Stephen Rasche, an advisor to the Chaldean Archdiocese of Erbil who took photos of the graffiti and also documented the great degree of destruction in Batnaya, told international Catholic charity Aid to the Church in Need: “The most important thing is to show the great degree of destruction so people can understand what has happened and just how dangerous it still is to return.
“Furthermore, by showing the destruction and desecration of our holy places, I would like to communicate to the world just how much dread and fear our own people are feeling right now when they have to decide whether they would later like to return.”
Destruction was also evident in the neighboring town of Karamles, which lies about 18 miles southeast of Mosul.
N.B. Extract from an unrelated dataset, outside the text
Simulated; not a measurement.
{"film": "amorphous Ga–Zn oxide (Ga:Zn = 1:2)", "defect": "an oxygen vacancy", "method": "Plane-wave PAW DFT in VASP 6.6.1, with the potentials In_d, Ga_d_GW, Zn, O and H, at 450 eV, in a periodic amorphous cell of about 72 metal atoms, made self-consistent at the one k-point (¼, ¼, ¼). Each run begins with a rough one in PBEsol, which in a charged cell gives a BRMIX warning, as it starts from neutral atoms. Every run is a single point at a structure that r²SCAN relaxed in our DFT code, in a cell that a learned potential had quenched. A defect's structure is a minimum from a search about one site. It needn't be the lowest there, nor its charge the stable one. The cell has one defect for about 100 O, and a uniform background cancels any charge. Its O are matched to the perfect film's by the least movement, which also names any vacant site, and a distance from the defect is from the nearest of that site and its H. r²SCAN and LAK are meta-GGAs, and HSE06 is a screened hybrid. A shift is a core electron's binding energy, as XPS sees it, less its element's mean in the perfect cell. An initial-state shift has no hole, and is that of the depth of r²SCAN's 1s level, for the metals too. A shift with the hole comes from the cost in total energy of taking an electron from one atom's O 1s, In 3d, Ga 2p or Zn 2p shell and out of the cell, while the valence electrons relax, without spin, and the atoms and the other core electrons are held. That cost less the 1s level's depth is set against its mean over eight O, or two atoms of that metal, drawn at random from the perfect cell, and the difference is added to the initial-state shift. A defect's cell is aligned with the perfect one on the levels of the half of the atoms that lie furthest from the defect. The atoms described are any hydroxyl's O, the nearest metal to any H on metal and, where electrons are trapped, the nearby metal or pair of metals whose spheres gain most s electrons in r²SCAN. Beside an H, those must also match the metals that hold the electrons in our DFT code. In a few per cent of traps, the second metal so chosen holds little of them. If that leaves no O or no metal, the most changed one is added, which is that within 4 Å whose 1s level the defect moves most, up or down. In, Ga and Zn count as bonded to O within 2.65, 2.35 and 2.5 Å, and to H within 2.45, 2.2 and 2.25, and H to O within 1.3.", "film's_making": "The film is modelled by 7 cubic, periodic and stoichiometric cells of 156 atoms, with no surface and no hydrogen of their own. A learned potential cooled each from a melt, at 30 K/ps from 1,900 to 700 K, at no pressure. Most compositions were cooled more slowly, but those like this one then tend to crystallise. 1 more of this film's cells was dropped for beginning to crystallise. r²SCAN relaxed the cells to zero pressure, though a cube keeps a shear stress of about 1 GPa, and aged them: it put a vacancy (neutral, and +2) or a proton at each O, or a hydride beside each metal atom, relaxed, undid that and relaxed again, and kept any form that was over 0.04 eV lower with no O–O or metal–metal bond. A wider search can still find lower ones. A sputtered or ALD film isn't made so, and its structure may differ.", "known_errors": "An initial-state shift can have the wrong sign beside a defect: in our first 450 or so defects, r²SCAN's hole added 0.4 to 1.0 eV at a hydroxyl, and took 0.3 to 1.0 eV from a metal with trapped electrons, 0.2 ± 0.1 from a hydride's metal and 0.1 ± 0.2 from an O beside a vacancy. Beside a charged defect that was alone, with no free carriers, the shifts would be roughly 0.2 eV higher for each positive charge and lower for each negative one, which can be 100% of them, and that isn't added. The few drawn atoms leave the zero of the shifts with a hole unsure by about 0.04 eV, or 8% of a shift of 0.5 eV. In five defects' cells, a cutoff of 600 eV or four k-points moved r²SCAN's shifts by at most 0.01 eV, or 2% of their mean size. Between gases, such shifts were within about 5% of those of PySCF with all electrons, though each metal had only two or three gases. No larger cell was tried, and no second code has repeated a film.", "lab_check": "Against hydroxyls' measured O 1s shifts in eight crystalline hydroxides and oxyhydroxides, r²SCAN's were 13% (0.15 eV) off on average, mostly too small, which passes our bar of 25%. LAK's were 11% off, and HSE06's 12%. In amorphous InGaZnO₄, ZnGa₂O₄ and ZnAl₂O₄, seven separations of O 1s from a metal's line, less the same in that metal's own oxide, were 78% (0.19 eV) off in r²SCAN, which misses that bar, though the sources themselves scatter by about 0.3 eV. The shifts of metal–metal bonds in GaSe and InSe had the right sign and were 33% too small, but are too few for a test. No shift at a vacancy or a hydride was checked.", "series": "XPS shifts: oxygen vacancies in amorphous Ga–Zn oxide (Ga:Zn = 1:2)", "cell": {"name": "cell 2, site 95", "atoms_with_no_defect": "Ga24 Zn48 O84", "side_Å": 12.45, "film's_density_g/cm³": 5.14}, "charge": "0", "metals_about_the_vacant_site_in_the_perfect_film": "GaZn2", "atoms_within_4_Å_of_the_defect_or_described_below,_by_their_numbers_in_this_cell,_xyz_in_Å": "the vacant site: 0.00 0.00 0.00; Zn 69: -0.47 -1.23 -0.59; Ga 3: 0.90 -0.13 1.18; Zn 43: 0.90 1.87 -0.81; O 153: 1.81 1.76 0.91; O 95: 0.21 -1.17 -2.56; O 83: 2.35 -1.29 1.22; O 73: 0.69 0.27 3.00; O 148: -0.65 -2.06 2.22; O 72: -2.18 -2.18 -0.64; O 128: 0.45 1.77 -2.68; Ga 21: 1.40 0.23 -2.92; O 89: -1.25 2.16 2.11; O 124: 2.75 0.80 -1.70; O 131: -0.18 3.39 -0.28; Ga 11: -1.76 2.94 0.55; O 92: -2.98 1.85 -0.29; O 147: 2.73 -2.13 -1.45; Zn 40: 2.32 -2.94 0.22; O 112: 0.47 -3.75 0.12; O 97: -2.80 0.13 -2.64; Ga 10: 0.14 1.97 3.31; Zn 56: -2.45 -1.55 2.61", "atoms": [{"line": "O 1s of atom 112", "is": "the most changed O within 4 Å", "neighbours_(and_how_many_O_each_metal_has)": "Ga at 1.86 Å (4 O), Ga at 1.88 Å (4 O), Zn at 2.02 Å (4 O)", "from_the_defect_Å": 3.78, "in_the_perfect_film": "Ga at 1.89 Å (4 O), Ga at 1.92 Å (4 O), Zn at 2.07 Å (4 O), Zn at 2.25 Å (4 O)", "moved_from_there_Å": 0.19, "initial-state_shift_in_r²SCAN_eV": 0.44, "of_which_the_change_from_the_perfect_film_eV": -0.44, "shift_with_the_hole_eV": {"r²SCAN": 0.51, "LAK": 0.52, "HSE06": 0.53}}, {"line": "Zn 2p of atom 69", "is": "a metal with a share of the trapped electrons", "neighbours": "O at 1.95 and 2.09 Å; nearest metal Ga at 2.49 Å", "from_the_defect_Å": 1.45, "in_the_perfect_film": "O at 1.90, 1.92, 2.06 and 2.25 Å; nearest metal Ga at 3.15 Å", "moved_from_there_Å": 0.48, "s_electrons_gained_in_r²SCAN": 0.1, "initial-state_shift_in_r²SCAN_eV": 0.95, "of_which_the_change_from_the_perfect_film_eV": 0.9, "shift_with_the_hole_eV": {"r²SCAN": 0.37, "LAK": 0.37, "HSE06": 0.36}}, {"line": "Ga 2p of atom 3", "is": "a metal with a share of the trapped electrons", "neighbours": "O at 1.86, 1.88 and 2.12 Å; nearest metal Zn at 2.49 Å", "from_the_defect_Å": 1.48, "in_the_perfect_film": "O at 1.81, 1.82, 1.84 and 1.99 Å; nearest metal Zn at 2.79 Å", "moved_from_there_Å": 0.35, "s_electrons_gained_in_r²SCAN": 0.1, "initial-state_shift_in_r²SCAN_eV": 0.04, "of_which_the_change_from_the_perfect_film_eV": 0.29, "shift_with_the_hole_eV": {"r²SCAN": -0.45, "LAK": -0.42, "HSE06": -0.47}}], "other_atoms_within_4_Å": {"columns": "the atom (and its neighbours), its distance from the defect in Å, its initial-state shift in r²SCAN, and the change in that from the perfect film, in eV", "rows": ["Zn 43 (4 O, was 5 O) 2.23 0.61 0.82", "O 153 (GaZn3) 2.68 0.22 0.21", "O 95 (GaZn3) 2.82 0.35 0.11", "O 83 (GaZn2) 2.94 -0.56 -0.12", "O 73 (Ga2Zn) 3.09 -0.24 -0.19", "O 148 (GaZn2) 3.09 -0.12 -0.08", "O 72 (GaZn2) 3.15 0.00 0.09", "O 128 (GaZn2) 3.24 -0.13 0.26", "Ga 21 (4 O) 3.25 0.10 0.07", "O 89 (Ga2Zn) 3.27 -0.23 -0.02", "O 124 (Ga2Zn2) 3.33 0.38 0.10", "O 131 (GaZn3) 3.41 0.01 -0.16", "Ga 11 (4 O) 3.46 -0.02 -0.07", "O 92 (Ga2Zn) 3.52 0.24 0.02", "O 147 (GaZn2) 3.75 -0.53 -0.08", "Zn 40 (4 O) 3.75 -0.36 -0.14", "O 97 (Ga2Zn) 3.85 0.38 0.00", "Ga 10 (4 O) 3.85 0.18 -0.01", "Zn 56 (4 O) 3.90 0.04 0.00"]}, "initial-state_shifts_in_r²SCAN_of_the_cell's_83_O": {"mean_change_from_the_perfect_film_of_the_14_within_4_Å_eV": -0.02, "greatest_eV": {"here": 0.89, "at_the_same_sites_in_the_perfect_film": 0.9}, "number_over_+0.8_eV": {"here": 1, "at_the_same_sites_in_the_perfect_film": 3}}, "mean_seconds_for_one_hole_on_16_vCPUs,_with_the_last_two_starting_from_r²SCAN's_orbitals": {"the start in PBEsol": 211, "r²SCAN": 271, "LAK": 274, "HSE06": 2308}, "run_times": ["r²SCAN ground state, with core levels and field gradients, in VASP, 2 runs (155 to 156 atoms): 463 to 499 s each on 16 vCPUs (AMD EPYC, Intel Xeon).", "single points with a core hole in r²SCAN, then LAK, then HSE06, in VASP, 3 runs (155 atoms): 2,848 to 3,317 s each on 16 vCPUs (AMD EPYC).", "LAK ground state, with core levels and field gradients, in VASP (155 atoms): 660 s on 16 vCPUs (AMD EPYC).", "HSE06 ground state, with core levels and field gradients, in VASP (155 atoms): 2,683 s on 16 vCPUs (Intel Xeon)."]}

Apart from desecrated and destroyed churches, along with broken and mutilated statues saints, Rasche made a particularly shocking find when he came upon the desecrated grave of a priest.
He reported: “the grave of one of our priests was dug up and the corpse removed. We found his vestments and the lid of the coffin, but there was no trace of the corpse.” ACN learned that the deceased was Father Salem Ganni, a priest who passed away in 2009, a relative of the 34-year-old priest Father Ragheed Ganni, who was shot dead in Mosul in 2007.